Physical Uplink Shared Channel Processing Period

What is this patent about?

’404 is related to the field of wireless communication, specifically addressing the scheduling of uplink transmissions in cellular networks. In modern cellular systems like LTE and 5G, efficient scheduling is crucial for maximizing throughput and minimizing latency. A key challenge is ensuring that the user equipment (UE) has sufficient time to process the downlink control information (DCI) that grants it uplink resources before it needs to transmit on the physical uplink shared channel (PUSCH) .

The underlying idea behind ’404 is to optimize uplink scheduling by taking into account the UE's processing capabilities. The base station learns the minimum time a UE needs to process a DCI message and prepare for a PUSCH transmission. This PUSCH processing period is signaled by the UE to the base station. The base station then ensures that it schedules uplink transmissions such that the UE always has at least this minimum processing time.

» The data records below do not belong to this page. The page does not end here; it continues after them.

When the gas-phase reaction AlH2Br → AlH + HBr is calculated with transition-state theory on CCSD(T)//PBE0-D3(BJ) (remark: not checked against measurements), the log10 of the high-pressure rate constant in s⁻¹ (200 °C) is -17.5, the log10 of the high-pressure rate constant in s⁻¹ (300 °C) is -12.0 and the log10 of the high-pressure rate constant in s⁻¹ (400 °C) is -8.2.
When the reaction [C4H9S]* + MoCl5 → Cl* + [C4H9S]MoCl4 at a full inhibitor layer of butanethiol (bound by BuSH → C4H9S* + H*; 5.1 per nm²) on pristine C54-TiSi2(001) (supercell area 1.57 nm², p_gas = 10 Pa) is calculated with transition-state theory on r2SCAN+rVV10 (remark: not checked against measurements; each molecule is taken to wait as the bound ion; other bonds change too; the slab has a lower form; with estimated vibrations), the Arrhenius activation energy of desorption of the gaseous product (400 °C) is 1.59 eV, the log10 of the prefactor of desorption of the gaseous product in s⁻¹ (400 °C) is 21.2 and the log10 of the rate constant of desorption of the gaseous product in s⁻¹ (400 °C) is 9.3.
We ran r2SCAN+rVV10 on the reaction SiMe3(NMe2) → SiMe3* + NMe2* (SiMe3(NMe2) = (dimethylamino)trimethylsilane) on aminated m-HfO2(001) slab carrying bridge-bonded NH2 (3.8 nm⁻²) and bridge-bonded OH (3.8 nm⁻²) (1.06 nm² periodic slab model) (remark: not checked against measurements; the slab has a lower form) and found that its reaction energy (from the separated reactants to the adsorbed products) is 0.06 eV.
We ran optB88-vdW//rev-vdW-DF2 on an adsorbed Cp layer on the Si-terminated Mo5Si3(110) surface (periodic surface cell of 1.01 square nanometres) (remark: not checked against measurements) and found that its mean formation energy per adsorbate (1.0 per nm², against CH4(g) and H2(g)) is 5.18 eV, its mean formation energy per adsorbate (2.0 per nm², against CH4(g) and H2(g)) is 5.20 eV, its mean formation energy per adsorbate (3.0 per nm², against CH4(g) and H2(g)) is 5.25 eV, its mean formation energy per adsorbate (4.0 per nm², against CH4(g) and H2(g)) is 5.37 eV and its mean formation energy per adsorbate (5.0 per nm², against CH4(g) and H2(g)) is 5.64 eV.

We ran r²SCAN on U3CS2 (P-3m1) and found that its energy given off on taking up solid Fe is 0.00 eV per atom and its mass that the first step takes up as Fe is 0.0 %.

Computed values

| formula | symmetry | system | method | result | experiment |
|---|---|---|---|---|---|
| MgSiS3 | R-3 | - | PBEsol | enthalpy of formation -0.91 eV per atom | - |
| Hf3Si4C7 | R3m | - | SevenNet-0 (machine-learned potential) | elastic constant C44 32.42 GPa; isotropic Poisson ratio (VRH) 0.357; longitudinal acoustic velocity (polycrystalline average) 6.298 km s⁻¹; polycrystalline transverse sound velocity 2.973 km s⁻¹; Debye temperature (elastic) 427.8 K | - |
| BaPdAlGa | R3m | on the lattice of BaPdZnGa | PBEsol | mean density of states in a window of roughly ±0.2 eV centred on E_F 0.721 states/eV per atom; average v_F 3.706 10⁵ m/s; direction-averaged Drude plasma frequency 4.069 eV; in-plane Drude plasma frequency 4.489 eV; directionally averaged resistivity–mean free path product 16.18 10⁻¹⁶ Ω m²; in-plane ρλ product 16.02 10⁻¹⁶ Ω m² | - |
| Mg2HfO4 | Fd-3m | at 16 GPa | vdW-DF-cx | calculated direct gap E_g,dir 5.204 eV | - |
| C9Si | R3m | - | PET-OMat-S (machine-learned potential) | elastic constant C44 319.6 GPa; isotropic Poisson ratio (VRH) 0.139; empirically estimated Vickers hardness 49.36 GPa; longitudinal acoustic velocity (polycrystalline average) 15.07 km s⁻¹; polycrystalline transverse sound velocity 9.754 km s⁻¹; Debye temperature (elastic) 1700 K | - |
| PdAl5 | I4/mcm | - | PBEsol | wavenumber of the lowest-lying optical phonon at the Brillouin zone centre (negative if imaginary) 116.3 cm⁻¹; 300 K lattice-scattering resistivity in the basal plane 20.30 micro-ohm cm; phonon-limited resistivity along the c axis at room temperature 8.202 micro-ohm cm; λ_ep 0.265; electron MFP at room temperature 14.41 nm | - |
| CsLuS2 | P63/mmc | - | B3PW91 | calculated energy band gap 3.48 eV | - |
| Sr2ScTaO6 | P4/mmm | - | LAK | volume 13.6 Å3/atom | - |
| InGa3NP2As | Pmm2 | -1.5% (001) biaxial strain | PBEsol | total energy per atom referenced to zero strain 3.646 meV atom⁻¹; mean in-plane stress σ_∥ (positive = tensile) -2.051 GPa | - |
| Ba3As2O8 | R-3m | - | HSE06+BSE | lowest direct exciton binding energy 1.311 eV; refractive index at λ = 589 nm from the Bethe–Salpeter equation 1.862 | - |
| CsKNa2S2 | P4mm | - | PET-OMat-S (machine-learned potential) | shear modulus (VRH average) 9.59 GPa; Hill-averaged Young's modulus 24.89 GPa; elastic constant C11 39.38 GPa; elastic constant C12 7.08 GPa; elastic constant C13 16.34 GPa; elastic constant C33 26.82 GPa | - |
| zinc-blende SrO | F-43m | - | WC | volume 21.2 Å3/atom | SrO (Fm-3m): volume = 17.19 Å³/atom (298 K, diffraction) |
| TiPdZnAl | F-43m | - | HSE03+SOC | volume 14.9 Å3/atom | - |
| Cd3HgS2Se2 | R3m | - | HSE06 | crystallographic density D_x 5.774 g/cm^3; mean nearest-neighbour (NN) spacing 2.582 Å; lattice parameter along the a axis 4.258 Å; c-axis length 41.76 Å; mean Hg-site bond distance (CN = 4) 2.625 Å | - |
| LiAgTa2Se6 | R3 | - | PBEsol | elastic constant C13 46.07 GPa; elastic constant C33 93.52 GPa; elastic constant C44 15.46 GPa; isotropic Poisson ratio (VRH) 0.363; longitudinal acoustic velocity (polycrystalline average) 3.441 km s⁻¹; polycrystalline transverse sound velocity 1.595 km s⁻¹ | - |
| MoAlOCl4 | C2/m | - | r2SCAN+rVV10 | enthalpy of formation -1.39 eV per atom | - |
First-principles data

| Crystal | Symmetry | System | Functional | 7th shortest Ti–O interatomic distance [angstrom] | k_stretch(Ti–O) for the 7th nearest O [eV/Å²] |
|---|---|---|---|---|---|
| monoclinic HfO2 | #14 | Ti_{Hf} defect, neutral | r²SCAN | 2.28 | -2.9 |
transition-state theory on HSE06-D3(BJ)//r2SCAN+rVV10 gives the reaction CH3* + H* → CH4(g) (recombinative desorption) at the two atoms of the upper terrace's last dimer (Ge-CH3 and Ge-H) on rebonded SB step model of otherwise clean Si(001)-(2 × 1) (periodic surface cell, 4.73 nm²) (remark: r2SCAN+rVV10 missed its lab check on barriers; a higher saddle may lie on the way; other bonds change too; the steps were kept buckled, though a level form with spins is lower in some methods; the surface rearranged as it relaxed) a common logarithm of the reaction rate constant over the barrier (s⁻¹) at T = 400 °C of -2.7, a common logarithm of the reaction rate constant over the barrier (s⁻¹) at T = 600 °C of 1.0, a common logarithm of the reaction rate constant over the barrier (s⁻¹) at T = 800 °C of 3.4 and a common logarithm of the reaction rate constant over the barrier (s⁻¹) at T = 1000 °C of 5.0.

transition-state theory on r2SCAN+rVV10 predicts that the etch step (*O)2SiCl2 + HCl(g) + H2O(g) → (*O)SiCl3 + *OH + H2O(g) (HCl breaking the Si-O back bond, with H2O as the proton's relay; once the site has reacted with 1 HCl) on amorphous SiO<sub>2</sub> slab terminated with OH at an areal density of 4.1 nm⁻² (1.45 nm² slab cell, reaction at the Si with starting bonds of 1.60 and 1.61 Å to O and 2.02 and 2.04 Å to Cl, of which the 1.61 Å one is cleaved) (remark: this method missed its lab check on barriers; one patch of a glass that a learned potential made; one site of one small amorphous model; the products lie above the transition state; the surface is metastable, as it has a lower form) has a common logarithm of the rate coefficient in s⁻¹ for crossing the barrier from the adsorbed state at 25 °C of -5.6, a common logarithm of the rate coefficient in s⁻¹ for crossing the barrier from the adsorbed state at 250 °C of 1.8 and a common logarithm of the rate coefficient in s⁻¹ for crossing the barrier from the adsorbed state at 600 °C of 5.7.

transition-state theory on RPBE//r2SCAN+rVV10 gives the reaction CH3* + H* → CH4(g) (recombinative desorption) at two neighbouring atoms of a step's edge (Si-CH3 and Si-H) on 2×1-reconstructed Si(001) with unrebonded SB steps, otherwise H-terminated (periodic surface cell, 4.73 nm²) (remark: r2SCAN+rVV10 missed its lab check on barriers; a spin crossing wasn't calculated; a state with two lone dangling bonds may have a lower, spin-polarized form) a common logarithm of the reaction rate constant over the barrier (s⁻¹) at T = 400 °C of -7.9, a common logarithm of the reaction rate constant over the barrier (s⁻¹) at T = 600 °C of -3.1, a common logarithm of the reaction rate constant over the barrier (s⁻¹) at T = 800 °C of 0.0 and a common logarithm of the reaction rate constant over the barrier (s⁻¹) at T = 1000 °C of 2.0.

The claims of ’404 focus on a base station receiving a capability message from a wireless device. This message includes a parameter specifying the minimum time the UE needs to process a DCI assigning uplink resources and prepare for the corresponding PUSCH transmission. The base station then transmits a DCI assigning uplink resources, ensuring that the transmission occurs after a time period that is equal to or greater than the UE's reported minimum PUSCH processing period . Finally, the base station receives the transport block transmitted by the UE.

In practice, the base station uses the UE's reported processing time to avoid scheduling uplink transmissions too aggressively. Without this information, the base station might schedule transmissions that the UE is unable to prepare for in time, leading to dropped packets and reduced throughput. By respecting the UE's processing limitations, the base station ensures that the UE has sufficient time to perform necessary operations like decoding the DCI, configuring its transmitter, and preparing the data for transmission.

This approach differs from prior solutions that may have relied on fixed timing assumptions or generic estimates of UE processing capabilities. By allowing the UE to explicitly signal its processing time, the system can adapt to the specific capabilities of each device. This is particularly important in heterogeneous networks where different UEs may have vastly different processing power. By tailoring the scheduling to each UE's capabilities, the system can achieve more efficient resource utilization and improve overall network performance.